Wednesday, November 19, 2008

On Anxiety and Eternity

For as long as I can remember, I've had little anxiety about death. I feel as though I came rather quickly into acceptance of death as inevitable (as Coetzee would say, as the very thing that defines being alive), and for the entirety of my adult life, I've lived with the conviction that the very most important thing about life is that the time that comprises your life is all you are given, and that in many respects you are responsible for how that time is spent.

At times, these two attitudes seem incongruous. Shouldn't the fact that one's time is so severely limited produce even greater anxiety? Wouldn't the fear of death become nearly overpowering when one realizes that at any time they may be wiped from this Earth, perhaps without having sampled as wide a range of experience as they had hoped? I feel as though such a reaction is missing the point. The point is not to pack one's life with a variety of experiences until it is bloated and exhaustive (or exhausting), but to find ways to appreciate those experiences we are privy to, and to always try to understand how the things that have happened to us shape who we are and how we will approach the things that have yet to happen. In many ways, this applies even to one's attitude about their impending death.

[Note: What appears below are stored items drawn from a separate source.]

* Zn₂ZrTiO₆ (R3, No. 146): GGA-PBEsol elastic Debye temperature 543.4 K
* RbMgAuSe2 (Cmme): GGA-PBEsol elastic Debye temperature 126.8 K
* Ga₃BN₂P₂ (P4̄m2, No. 115): HSE06 elastic Debye temperature 635.9 K
* Ca₄GeSe₅ (I4, No. 79): GGA-PBEsol elastic Debye temperature 316.6 K
* RuNiCu (I4mm): GGA-PBEsol elastic Debye temperature 440.9 K
* BeZn₂S₂Se (I4̄m2, No. 119): SOGGA elastic Debye temperature 373.8 K
* RhGeO₄ (Cmmm, No. 65): HSE06 elastic Debye temperature 653.8 K
* Ba₂Sc₂O₅ (C2/m, No. 12): GGA-PBEsol elastic Debye temperature 388.0 K
* CaCdO2 (R-3m): GGA-PBEsol elastic Debye temperature 437.1 K
* Cs₂B₂ZrO₆ (R3̄m, No. 166): GGA-PBEsol (remark: doubtful: it relaxed to a cell whose proportions differ from the given one's by over 8%) elastic Debye temperature 353.3 K
* B4NP2As (Cm): MACE-MPA-0 (machine-learned potential) elastic Debye temperature 776.1 K
* ScAlWO6 (P-31c): GGA-PBEsol elastic Debye temperature 586.9 K
* YSc2N (R-3m): HSE06 elastic Debye temperature 330.0 K
* SrCaCu₂ (Fm3̄m, No. 225): GGA-PBEsol elastic Debye temperature 237.8 K
* Ca₂SiO₄ (Fddd, No. 70): GGA-PBEsol elastic Debye temperature 542.1 K
* Rb₄Pt₂S₂TeSe (Cm, No. 8): r²SCAN elastic Debye temperature 173.4 K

If the reasoning seems a little circular, it's because it probably is. Maybe that's why so many people struggle with death and the ways it seems intent on spoiling their plans. How do you break into that circle, the one that allows you to feel comfortable with your impermanence, and thus allows you to appreciate every day on which you wake again, to find good reason why its events serve as evidence that your impermanent state is precisely what makes your time alive so very meaningful and special?

Immortality is something men have yearned for since the beginning of their existence. Yet, how utterly meaningless would an infinite life be? How could you ever be satisfied (or disappointed or anything) with how you've spent your time when you essentially remove time from the equation? Even beyond this worldly existence, what good is sticking around for eternity? I've always been a little confounded with such religious approaches. What sort of exhausting, haunting reward is endless existence? People toss their whole lives away on want of some promised eternity. It is this that makes me anxious. The thought of never being proud of an accomplishment, of never being molded by an experience, of never sharing a limited, sacred bit of your own time with someone you care about. With an infinite amount of time, no accomplishment is noteworthy, no experience is limited and unique, and your time becomes the most meaningless of gifts.

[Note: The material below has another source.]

Simulation summary

B1 CaTe by PBE -> volume 32.6 Å³/atom [lab value: volume = 31.93 Å³/atom (diffraction)]
hexagonal YSi2 by PET-OMAD-S (machine-learned potential) -> volume 18.6 Å³/atom [lab value: volume = 17.71 Å³/atom (diffraction)]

Would I mind if I died tomorrow? Being alive, now, I would say "Yes." But tomorrow, should I die, I won't have any idea that it has happened, and cannot be upset by it. Would I be happy with the sum of my life at this point should it be suddenly cut short? Most certainly. Every day I find it a little bit easier to adhere to the principle of amor fati, though fate (and Nietzsche) really has little to do with it. But how do I begin to explain? I hope to live a long, storied and profound life. As I see it, worrying about just how long will only get in the way.